Three women’s organizations—Ruzazho Women Society, Therutsuswu Women Society from Phek district and Yimchungberu Arihako, Shamator Town—shared a report they prepared, through the support of the NEN, titled ‘challenges and issues of single women’.
‘Single women’ are women who are unmarried, divorced or widowed and face unique challenges in life. The three organizations mapped single women households in their areas and collected data on the challenges they face; these challenges include issues of legal and customary rights, livelihoods and violence.
This violence could be to an extent where Naga women lose the custody of their children when faced with a divorce or are denied access to acquired property when a husband dies. With younger single women remaining more vulnerable to this form of social violence, single women of all age groups are faced with the lack of access to income, sources of livelihood, proper housing and various government schemes.
But this is not the bane of Naga women in rural areas alone.
At her book launch in Dimapur on December 11, writer, poet and journalist, Monalisa Changkija, revealed the trauma she, and her daughters, had to go through on losing her husband.
“Besides going through the agony of the loss of my husband last November, my daughters and I also had to undergo the kind of “cultural and customary” victimization that most Ao women without sons and brothers suffer. This included blatant falsehoods, insinuations and deliberate character-assassination. My daughters and I also had to undergo intimidation and harassment. Although throughout our ordeal a few cousins-in-law, a lot of friends and my neighbours stood by us, the pressure, stress and tension we suffered and endured are indescribable and inexplicable ~ all of which I suffered and endured without even my own flesh and blood standing by me. As a result, I was down to my lowest hence my journalistic and creative works suffered ~ in fact, I stopped working and I was allowing myself to go to seed,” she narrated.
This corroborates with the testimonies shared at the NEN meeting by single women from Phek and Tuensang districts. While the church and a few others stand up to help in the face of “intimidation and harassment,” the collapse of a community structure to aid and support single women has aggravated the risks they face in being single with or without choice on the matter.
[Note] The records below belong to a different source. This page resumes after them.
Compound & Symmetry & Theory & Remark & Carrier thermal conductivity LσT at 300 K calculated with PBEsol [W/(m K)] & K/G & Speed of sound (longitudinal) [km s⁻¹] & Transverse acoustic velocity [km s⁻¹] & Debye-averaged speed of sound [km s⁻¹] & Debye temperature [K] & Glass limit of κ$_{lat}$ [W/(m K)] \\
\hline
YSc$_2$In$_3$ & P4/mmm & r2SCAN & metallic, and in good metals electrons carry most of the heat & 18 & 3.10 & 3.98 & 1.89 & 2.13 & 221 & 0.52 \\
Computed values

Cl at the Σ19 (116)[1-10] symmetric tilt grain boundary in bcc Mo, one solute atom per 0.61 nm² | GGA-PBEsol (remark: only its sign in r2SCAN was checked against measurements) | Rice-Wang change in the work of separation per solute atom (negative if embrittling) (solute at its most stable site on either fracture surface) -2.87 eV
S at the fcc Cu Σ5 (310)[001] symmetric tilt GB, one solute per 0.81 nm² of boundary area | RPBE (remark: only its sign in r2SCAN was checked against measurements) | Rice-Wang change in the work of separation per solute atom (negative if embrittling) (solute left where the cleavage finds it) -1.52 eV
Ni3Ga2Al (P-6m2), (0001) surface by r2SCAN meta-GGA => r²SCAN adsorption energy of H -0.81 eV
Pd3Se8 (R-3, no. 148), (10-11) face, slab: large by r2SCAN meta-GGA => r²SCAN adsorption energy of H -0.05 eV, E_ads of OOH (r2SCAN) 4.25 eV, r²SCAN adsorption energy difference ΔE_H − ΔE_OOH -4.29 eV
Cu5Si (C2/m, no. 12), (001) face, slab: large by r2SCAN meta-GGA => r²SCAN adsorption energy of H 0.26 eV
MnPt (P4/mmm), (101) surface by r2SCAN meta-GGA => r²SCAN adsorption energy of H -0.58 eV, r²SCAN adsorption energy of S -1.79 eV, E_ads(H) − E_ads(S) (r2SCAN) 1.21 eV
Cu4NiPt4IrTe11I4 (C2/m, no. 12), (001) face by r2SCAN meta-GGA => r²SCAN adsorption energy of H 0.43 eV, r²SCAN adsorption energy of S 0.85 eV, E_ads(H) − E_ads(S) (r2SCAN) -0.42 eV
Mg2Ni3Si (P4132, no. 213), slab: large by r2SCAN meta-GGA => r²SCAN adsorption energy of H -1.05 eV
BiZr9Te17 (P3m1, no. 156), (0001) face, slab: large by r2SCAN meta-GGA => r²SCAN adsorption energy of H 0.08 eV, r²SCAN adsorption energy of N -1.03 eV, E_ads(H) − E_ads(N) (r2SCAN) 1.11 eV
Ni3InN (Pm-3m, no. 221), (100) face by r2SCAN meta-GGA => r²SCAN adsorption energy of H -0.21 eV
{"formula": "triclinic Fe5O8", "sg": "P-1", "xc": "r2SCAN+U", "calculated minimum direct band gap [eV]": 0.25}
{"formula": "monoclinic OsSb2O6", "sg": "C2/c", "xc": "hybrid DFT (HSE06)", "calculated minimum direct band gap [eV]": 1.60, "theoretical density [g/cc]": 7.65}
{"formula": "BaAgAs", "sg": "P63/mmc", "xc": "hybrid DFT (HSE06)", "calculated minimum direct band gap [eV]": 0.69}
{"formula": "Cs5Au5HgBi4", "sg": "P2/m", "xc": "hybrid DFT (HSE06)", "calculated minimum direct band gap [eV]": 1.53, "bandgap calculated with spin–orbit coupling (SOC) [eV]": 1.29}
Task: estimate the r2SCAN+rVV10 with HSE06 band edges result for hexagonal cadmium selenide (10-10) covered by hexagonal tungsten disulfide (0001).
Answer: valence band offset Ev(WS2) − Ev(CdSe) 0.524 eV and conduction band offset Ec(WS2) − Ec(CdSe) 0.570 eV

Q: What does r2SCAN+rVV10 with HSE06 band edges give for P63/mmc BaAgSb(10-10) on Pm-3m Ca3PN(100)?
A: The valence band offset Ev(BaAgSb) − Ev(Ca3PN) is 0.946 eV and the conduction band offset Ec(BaAgSb) − Ec(Ca3PN) is -0.318 eV.

Q: What does r2SCAN+rVV10 give for R-3m KTbS2(0001) on R-3c Al2O3(0001)?
A: The interfacial work of separation is 0.715 J m-2, the shortest distance across the interface is 2.49 Å and the interfacial dipole energy is -2.37 eV.

Q: What does r2SCAN+rVV10 with HSE06 band edges give for the orthorhombic FeAl3Si2(001)/cubic zinc telluride (100) interface (remark: this method failed a lab check: a barrier's change between two metals on one substrate)?
A: The Schottky barrier height for electrons is 0.659 eV and the Schottky barrier height for holes is 1.37 eV.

Crystal; Space group; Case; Functional; Remark; Transition level above valence band (0/-2) [eV]; Transition level below conduction band (0/-2) [eV]
Sr2O(CN2); R-3m; O_{i} defect; HSE06; further charges may be stable; 2.51; 2.41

crystal	functional	remark	transition level below conduction band (+1/0) [eV]
Cr_ad on free-standing ML h-BN	dielectric-dependent range-separated hybrid r2SCAN	the conduction band edge is a weakly bound state; such values missed their lab check	4.84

DFT results

PBE+U run on strontium scandium titanium oxide (SrSc₂TiO₆) (R32) (remark: doubtful) finished: hole effective mass (harmonic mean over directions) = 1.638 mₑ
DFT (PBE) run on Na₃BiSbCl₉ (P3m1) finished: hole effective mass (harmonic mean over directions) = 0.710 mₑ
DFT (PBE) run on inverse spinel magnesium gallate (Imma), under uniaxial strain of +2.25% in the [001] direction, other dimensions fixed (remark: doubtful: the differences between the cells may be largely numerical noise or rounding) finished: hole effective mass (harmonic mean over directions) = 1.524 mₑ
DFT (PBEsol) run on TaNbSb₂O₁₀ (Pm) finished: hole effective mass (harmonic mean over directions) = 2.387 mₑ
DFT (PBEsol) run on wurtzite GaN (P63mc), +3% biaxial strain in the (0001) plane, other dimensions held finished: hole effective mass (harmonic mean over directions) = 0.293 mₑ, strain energy = 28.97 meV per atom, mean in-plane normal stress in the tension-positive convention = 12.73 GPa [observed: unstrained GaN (hexagonal, P63mc): hole mass = 0.8 m_e (300 K)]
revPBE+D3(BJ) run on indium gallium nitride (InGaN₂) (Cm), uniaxially strained by -1.5% along [001] finished: hole effective mass (harmonic mean over directions) = 0.214 mₑ
DFT (PBEsol) run on Al₃P₂As (P3m1) finished: hole effective mass (harmonic mean over directions) = 0.381 mₑ
DFT (PBE) run on GeSc₂SeTe₃ (Imm2) finished: hole effective mass (harmonic mean over directions) = 0.402 mₑ
rev-vdW-DF2 run on tungsten molybdenum selenide (W₃MoSe₈) (P6̄m2), at the lattice parameters of W₃MoS₈ finished: hole effective mass (harmonic mean over directions) = 0.887 mₑ
PBE+D3 run on SnSiO₄ (P4̄2₁m) finished: hole effective mass (harmonic mean over directions) = 1.628 mₑ
DFT (LDA) run on Ga₃PAs₂ (Pmm2) finished: hole effective mass (harmonic mean over directions) = 0.112 mₑ
DFT (PBEsol) run on indium aluminum oxide (InAlO₃) (R3c), under biaxial strain of +0.5% in the (112̄0) plane finished: hole effective mass (harmonic mean over directions) = 2.588 mₑ, strain energy = 0.415 meV per atom, mean in-plane normal stress in the tension-positive convention = 1.607 GPa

Experimentally, NbCl5 (C2/m) has a volume of 26.79 Å³/atom (diffraction). When hexagonal NbCl₅ (niobium pentachloride) (space group P6₃/mmc) is calculated with r2SCAN+D3(BJ) (remark: doubtful: two programs disagree under rev-vdW-DF2), the volume is 30.7 Å^3/atom.
We ran DFT (PBEsol) on Y2Hf2Ni3 (space group R-3m) and found that its volume is 19.5 Å^3/atom.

Computed values

Formula  Case  Method  Remark  Average length of the stretching bonds [Å]  Longitudinal Cartesian force constant between the bonded atoms [eV/Å²]
α-cristobalite SiO<sub>2</sub>(101) surface with 4.9 single silanol groups per nm²  band of the Si-O stretch of OH bonded to Hf and Si (mixed with the motion of the slab's own bonds; one mode per cell) at the reacting site before the step O-HfCl3* + NH3 → O-HfCl2(NH2)* + HCl (earlier: HfCl4 binds at O-H and loses Cl as HCl), lateral cell size 1.6 nm²  r²SCAN+rVV10  -  1.675  18.7
bare Si(001) slab with the (2×1) reconstruction  band of the Ge-H stretch of GeH bonded to three Si (one mode per cell) at the reacting site after the step SiH4(g) → SiH3* + H* (at neighbouring atoms of two dimers in one row (bare Ge and bare Ge)), lateral cell size 2.4 nm²  r²SCAN+rVV10  the product may have lower forms  1.541  14.9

With r2SCAN+rVV10, we obtain for BeO(10$\bar{1}$0) [P6$_3$mc] on InP(100) [F$\bar{4}$3m] a work of separation W$_{sep}$ of 0.802 J/m², a d$_{min}$ (film–substrate) of 2.22 Å and an interface dipole (ID) of -0.201 eV. Calculations on I4/mmm In(101) on I41/a BaWO4(101), fit 3 with r2SCAN+rVV10 (remark: this method failed a lab check: work of separation) yield a work of separation W$_{sep}$ of 0.378 J/m².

First-principles data

GW (G0W0 from r²SCAN) run on SrIn2P2 (space group P6_3/mmc) finished: calculated minimum direct band gap = 1.028 eV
DFT results

compound  space group  case  method  remark  result
Mg2ZnCdTe4  P-4m2  2/2 superlattice  mBJ  -  calculated VBM–CBM gap 2.56 eV
In2GaP3  P3m1  -  MACE-MPA-0 (machine-learned potential)  -  E_f -0.27 eV atom⁻¹
AuAgInSn  P2/m  2/2 superlattice  MACE-MPA-0 (machine-learned potential)  doubtful: it relaxed to a cell whose proportions differ from the given one's by over 8%  E_f -0.10 eV atom⁻¹
Bi2Se2Te  -  sheet, two layers, turned 180°, Se over Te  SevenNet-l3i5+D3(BJ) (machine-learned potential)  -  interlayer binding energy E_b of the two sheets 0.358 J m⁻²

First-principles data

At the DFT-PBE level, a neutral O vacancy (VO) (site 5 of 5) in Hg₃Pd₇Ba₂O₁₄ (C2/m) (26-site supercell, all Δμ = 0 relative to the elemental phases) shows an E_form of 1.6 eV.
At the DFT (LDA) level, a sheet of Bi3SbTe6 (Cm) (1 layer) shows an electron affinity χ of 4.6 eV.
{"compound": "Al1 Co2 Ru1", "space_group": "Fm-3m", "method": "PBEsol+SOC", "net magnetic moment [μB/atom]": 1.0}
{"compound": "CuZn2P2O8", "space_group": "P-1", "system": "(001) surface, 18.4 Å film", "method": "vdW-DF-C09", "net magnetic moment [μB/atom]": 0.1}
{"compound": "Co2 Ga2 Sr1", "system": "slab cut parallel to the (100) plane, about 10 Å thick, with Cd for the outermost Ga", "method": "DFT-r2SCAN", "remark": "doubtful", "net magnetic moment [μB/atom]": 0.3}
{"compound": "NpOSe", "space_group": "P4/nmm", "system": "(100) surface, 9.5 Å film", "method": "SOGGA", "net magnetic moment [μB/atom]": 1.0}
Calculated properties

r²SCAN molecular dynamics predicts that a recoiling N atom in Si3N4 (β-Si3N4 structure, on a threefold axis, bonded to 3 Si, 182-atom cell at 0 K, kicked along [-0.01 0.26 -0.26 -1], 64° from pointing at a bonded neighbour, on a line that passes 1.5 Å from the N atom 2.4 Å ahead, one trajectory after a recoil of 17.2 eV) has a number of surviving N vacancies of 1, a number of surviving Si vacancies of 0.00, a final count of defect atoms (interstitials + shifted atoms + antisites) of 2, a number of replacement atoms (excluding antisites) of 1 and a final PKA displacement of 2.8 Å.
Calculated properties

Calculations on gaseous SbEt2 (name: diethylantimony) with ωB97X-D3(BJ) yield a Sb–C distance (center to ligand) of 2.155 angstrom and a C-Sb-C bond angle of 95 °. Calculations on gaseous Sb(CF3)⁺ (doublet, cation of: (trifluoromethyl)antimony) with ωB97X-D3(BJ) yield a Sb–C distance of 2.150 angstrom. Calculations on gaseous Sb(vinyl)Cl2⁺ (doublet, cation of: dichloro(vinyl)antimony) with ωB97X-D3(BJ) yield a Sb–C distance (center to ligand) of 2.105 angstrom, a Sb–Cl distance (center to ligand) of 2.253 angstrom, a θ_C-Sb-Cl of 107 ° and a Cl-Sb-Cl bond angle of 106 °. With PBE0-D3(BJ), we obtain for gaseous SbMe2(OiPr) a d_Sb-C (central atom-ligand bond) of 2.149 angstrom, a d_Sb-O (central atom-ligand bond) of 1.979 angstrom, an intrinsic atomic orbital charge on the central Sb of 0.98 e and a Bader charge of the central Sb atom of 1.35 e.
* orthorhombic Au1 In2 Pd5 [Pbam, No. 55]: DFT-r2SCAN electrons per atom (filled shells, In 5p) 1.9, band centre from the Fermi level (filled shells, In 5p) -3.77 eV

{"compound": "In2GaNAs2", "space_group": "#44", "system": "biaxial ε∥ = +2.4%, (010) plane", "method": "GGA-PBE", "cell volume per atom [A^3/atom]": 23.2}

Calculated properties

* BaSr₈MgLa₂ (Imm2): HSE06 computed E_g 0.00 eV
* Rh₂In₃(0001) surface (P-3m1), 5.5 Å thick film: r2SCAN+SOC computed E_g 0.00 eV
* fluorite-type cobalt disilicide (Fm-3m): HSE06 computed E_g 0.00 eV
* KGdS₂(11-20) surface (R-3m), 4.0 Å thick film: PBEsol+SOC computed E_g 1.98 eV; vs measured: KGdS2 (R-3m): optical gap = 3.76 eV (at room temperature, from photoluminescence excitation spectra, on an Eu-doped single crystal)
Simulation summary

Q: What does DFT-LDA give for KLi₅F₆ (#12) (remark: doubtful: it includes the strain energy of another functional's geometry)?
A: The mixing energy relative to KF and LiF in the Fm3̄m structure is 119.3 meV atom⁻¹.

DFT results

[HSE06 hybrid DFT] CrW2Mo2O15 [P-1]: computed band gap = 3.2 eV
First-principles data

Q: What does DFT-r2SCAN give for NaPbRhF₆ [P4₂nm, no. 102]?
A: The conduction-band effective mass parallel to the ab plane is 3.9 m_0 and the electron mass parallel to the c-axis is 14 m_0.

Q: What does r2SCAN+rVV10 give for Fr₂RbEuCl₆ [R3̄m, no. 166]?
A: The conduction-band effective mass parallel to the ab plane is 23 m_0 and the electron mass parallel to the c-axis is 16 m_0.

There is a long way to go before cultural and customary practices recognize the human rights of single women but with the 16 days of activism to end violence against women ending on December 10, International Human Rights Day, it is time for the society and State to start recognizing ‘single women’ as a category that faces distinct challenges that need distinct attention and action if they are to be included in the development of the society and the State.